Saving money. They know how much money they need to make it through to next harvest so they sell accordingly and save what they need until next season.

Anonymous 0 Comments

This problem explains the origins of the futures markets. They could “pre-sell” proceeds of their future harvest to speculators so they would have money in winter and spring.

Anonymous 0 Comments

Modern farmers aren’t subsistence farmers. They sell their crop for money and use money to buy groceries like anybody else does.

In the past, farmers had ways to store/preserve their crops such as storing corn or wheat in silos, root cellars, canning/preserving.

They’d also grow multiple crops with different harvest times, supplement with other types of labor to make money to buy other types of foods.

Anonymous 0 Comments

If you want to be self-sufficient, or have to be because of where and when you rare:

1. You grow multiple things so you have options.

So you might grow wheat to pay taxes, barley for brewing, potatoes as another source of carbs, peas or beans to refresh the soil, some other root crop as fodder for animals in the winter; have some fruit trees, have a kitchen garden for vegetables and herbs

This diversity doesn’t wear out the soil as badly as monocropping does and it means you have work to do all around the year

2) You are more reliant on storage and preservation for times like the winter. This is why you have granaries, barns and root cellars. Canning and jam making if you are more modern. A lot of traditional dishes (pickles, sauerkraut, confit, ham) are for this purpose.

You might not be able to keep all your animals alive over winter, so you slaughter and preserve the excess in the autumn

Anonymous 0 Comments

It’s been argued that growing wheat is the single greatest return on investment in human history, in terms of the number of grains you harvest compared to the number you plant, and the season only takes 3 months.  And wheat keeps well in proper storage.

Anonymous 0 Comments

1. Most staple crops, like grains (rice, wheat, maize, etc) and many vegetables (like potatoes, carrots, onions, beans/peas, etc) can last for quite a long time so long as they stay dry and away from pests like rodents and insects.
2. You can further preserve food, usually by storing it in containers to make it more difficult for moisture and pests to get to it (like in jars, barrels, cans, etc) and by deliberately treating it to make it last longer, usually by drying it, packing it in salt, smoking it, keeping it cold (we use refrigerators and freezers today, but in times past you could store food in your cellar, where the earth would serve to insulate it and keep it cool), or by fermenting it (milk into cheese and butter, cabbage into sauerkraut/kimchi, vegetables of all kinds into pickles, etc)
3. Most places outside of very cold areas usually can squeeze in more than one growing season per year. I live in a Temperate environment, and we have two harvests per year if you plant at the right times: Plant in spring to harvest in summer, plant in summer to harvest in autumn

Anonymous 0 Comments

You were not eating fresh food all winter. Maybe carrots and potatoes and other root veggies that would keep in a root cellar. Look at a lot of traditional food from northern climates. Salted fish, salt pork, pickles, aged cheese etc.

Anonymous 0 Comments

One of your primary assumptions is incorrect – “you can only harvest once a year.” Perhaps one crop might only be harvested once a year, but most family farmers are not mono-culture and have multiple fields with several different crops.

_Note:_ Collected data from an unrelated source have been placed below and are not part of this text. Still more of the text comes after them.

{"compound": "Sr₂TiAlO₆", "space_group": "Fm3̄m", "system": "yttrium substitutional on strontium, on 1 of 8 sublattice sites", "method": "v2-sregTM", "average DOS within approximately ±0.4 eV of the Fermi level [states/eV per atom]": 0.379}
{"compound": "VNi₂Ga", "space_group": "P4/mmm", "system": "(110) facet, slab thickness = 3.7 Å", "method": "GGA-PBEsol", "work function Φ [eV]": 4.50}
{"compound": "SrCa₂Zn₅Ga₄", "space_group": "C2", "method": "GGA-PBEsol", "bulk modulus K [GPa]": 60}
{"compound": "RbK2OsO4", "space_group": "I-4m2", "system": "(100) surface, 6.3 Å film", "method": "HSE", "electron affinity [eV]": 2.41}
{"compound": "Sc₃RuPt₂", "system": "slab model of the (101̄0) surface, around 12 Å thick, {211} surface in the parent cubic setting, substitutional Pd on the outermost Pt sites", "method": "MS1", "work function Φ [eV]": 3.31}
{"compound": "Co₆Fe₃Al₂In", "space_group": "Immm", "method": "PBEsol+DMFT", "long-time d-shell moment in the paramagnet (maximum over sites) [Bohr magnetons]": 2.590, "highest instantaneous on-site magnetic moment of the d electrons [Bohr magnetons]": 2.791}
{"compound": "Ti₂NbCN₂", "space_group": "I4mm", "system": "(100) facet, slab thickness = 9.1 Å", "method": "r²SCAN", "average DOS within approximately ±0.2 eV of the Fermi level [states/eV per atom]": 0.408}
{"compound": "Ba₃AlN₃", "space_group": "P6₃/m", "method": "r²SCAN+D3(BJ)-ATM+SOC", "formation energy from the elements [eV/atom]": -0.91}
{"compound": "Li₄Ca₂MgSi₂N₆", "space_group": "C2/m", "method": "M06-2X", "theoretical maximum bandgap in the neighbourhood of the Fermi energy [eV]": 7.316, "theoretical E_gap (HOMO-LUMO) [eV]": 7.316}
{"compound": "ordered In₀.₂₅Ga₀.₅Al₀.₂₅P", "space_group": "P3m1", "system": "thallium substitutional on indium, on 1 of 4 sublattice sites", "method": "HSE", "substitutional energy [eV]": 1.09}
{"compound": "Cr₄SnS₈", "space_group": "F4̄3m", "system": "(001) facet, slab thickness = 10.0 Å", "method": "r²SCAN", "ionisation energy [eV]": 5.55}
{"compound": "ordered CdS₀.₂₅Se₀.₇₅", "space_group": "Pmm2", "system": "phosphorus substitutional on sulfur, on 1 of 4 sublattice sites", "method": "vdW-DF2", "remark": "doubtful: it includes the strain energy of another functional's geometry", "substitutional energy [eV]": 2.16}
{"compound": "Rh₇Pt₂", "space_group": "P3̄1m", "system": "(0001) facet, slab thickness = 19.8 Å", "method": "GGA-PBEsol", "theoretical band gap [eV]": 0.00}
{"compound": "Cr2Rh", "space_group": "Fd-3m", "system": "V substituting for Cr, 1 in 16", "method": "r²SCAN", "average DOS within approximately ±0.4 eV of the Fermi level [states/eV per atom]": 0.791}
{"compound": "La₆MoO₁₂", "space_group": "R3̄", "system": "sulfur substitutional on oxygen (next to 1 Mo), doped with 2.78% sulfur", "method": "HSE", "length of lattice vector a [Å]": 10.30, "length of lattice vector c [Å]": 10.01, "average distance from the impurity site to its closest neighbour [Å]": 2.516, "relative change in mean atomic volume [%]": 2.043}
{"compound": "Al", "space_group": "I4/mmm", "method": "optB86b-vdW", "theoretical band gap [eV]": 0.00, "expt.": "Al (Fm-3m): band gap = 0 eV (a metal, no gap)"}
{"compound": "MnC2O6", "space_group": "R-3", "system": "sheet, 4 layers", "method": "HSE", "magnetic moment per atom [Bohr magnetons per atom]": 0.33}
{"compound": "Cd₄Zn₂SeS₃Te₂", "space_group": "Cm", "method": "GGA-PBEsol", "mean atomic volume [A^3/atom]": 26.4}
{"compound": "Hg3Mg2S4Se", "space_group": "Imm2", "method": "r²SCAN-L", "remark": "doubtful: it includes the strain energy of another functional's geometry", "formation energy from the elements [eV/atom]": -0.60}
{"compound": "Rb₂AgNiF₆", "space_group": "Fm3̄m", "system": "(110) facet, slab thickness = 5.9 Å", "method": "HSE", "highest spin magnetic moment among all atomic sites [Bohr magnetons]": 0.918}
{"compound": "Sr₂SbAsO₆", "space_group": "C2/m", "method": "HSE12s", "electron band mass [m_e]": 0.31}
{"compound": "PtCuAl4", "space_group": "C2/m", "system": "neutral Al vacancy (next to 1 Cu and 3 Pt), 36-atom cell", "method": "DFT-LDA", "remark": "doubtful", "average DOS within approximately ±0.4 eV of the Fermi level [states/eV per atom]": 0.352}
{"compound": "HfIr₂Zn", "space_group": "Fm3̄m", "system": "lithium substitutional on zinc, on 1 of 8 sublattice sites", "method": "HSE", "substitutional energy [eV]": 0.26}
{"compound": "Ga₄As₃Bi", "space_group": "C2", "system": "indium substitutional on gallium (next to 2 As and 2 Bi), on 1 of 24 sublattice sites", "method": "HSE", "remark": "doubtful: it includes the strain energy of another functional's geometry", "substitutional energy [eV]": 0.50}
{"compound": "TaSn₂Se₆", "space_group": "C2/m", "system": "two-dimensional structure, 1 monolayer", "method": "MS-PBEl", "remark": "doubtful: it includes the strain energy of another functional's geometry", "formation energy from the elements [eV/atom]": -0.44}
{"compound": "Ba₄In₂O", "space_group": "I4₁/amd", "system": "(001) facet, slab thickness = 7.6 Å", "method": "HISS", "theoretical band gap [eV]": 0.00}
{"compound": "Cs₂NiPo₂", "space_group": "Immm", "system": "(010) facet, slab thickness = 12.6 Å", "method": "GGA-PBEsol", "surface formation energy [J/m^2]": 0.31}
{"compound": "FrLi₂As", "system": "slab model of the (010) surface, thickness t ≈ 14 Å (ordered-cell indices), Ag substitution at the outermost Li sites", "method": "GGA-PBEsol", "theoretical band gap [eV]": 0.36}
{"compound": "LaYCu2", "space_group": "Fm-3m", "system": "(110) surface, 7.5 Å film", "method": "PET-OMat-S (machine-learned potential)", "surface formation energy [J/m^2]": 0.82}
{"compound": "ordered AuAsSe₀.₂₅S₀.₇₅", "space_group": "P1", "method": "SevenNet-l3i5 (machine-learned potential)", "remark": "doubtful: it includes the strain energy of another functional's geometry", "formation energy referenced to the Pca21 phases of AuAsS and AuAsSe [meV per atom]": 0.787}
{"compound": "Ti₃TaCo₈", "space_group": "R3m", "system": "neutral vacancy on the cobalt sublattice (site 2 of 4), simulation box of 36 atoms", "method": "GGA-PBEsol", "average DOS within approximately ±0.4 eV of the Fermi level [states/eV per atom]": 1.352, "M_tot per cell [Bohr magnetons]": 0.000, "highest spin magnetic moment among all atomic sites [Bohr magnetons]": 0.000}
{"compound": "Pd₂Ni₃PtSi₄", "space_group": "Amm2", "method": "DFT-LDA", "remark": "doubtful: it includes the strain energy of another functional's geometry", "formation energy referenced to the P4/mbm phases of PdNi₂Si₂ and PdPt₂Si₂ [meV per atom]": 21.04}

Many different plants have different harvest times. Some examples: Winter wheat is wheat that is planted in fall and harvested in summer. Several berry fruits, like strawberries and raspberries, are harvested in the summer months. Vegetables like potatoes are also a summer crop. I’m sure you are also aware of the many crops, such as staple grains, that are harvested in fall.

In addition, most family farmers have at least some animals on their farm. A handful of chickens will produce enough eggs to eat a hearty breakfast every day. Finally, like others mentioned, farmers go to the grocery store with the money they earn selling their produce in bulk.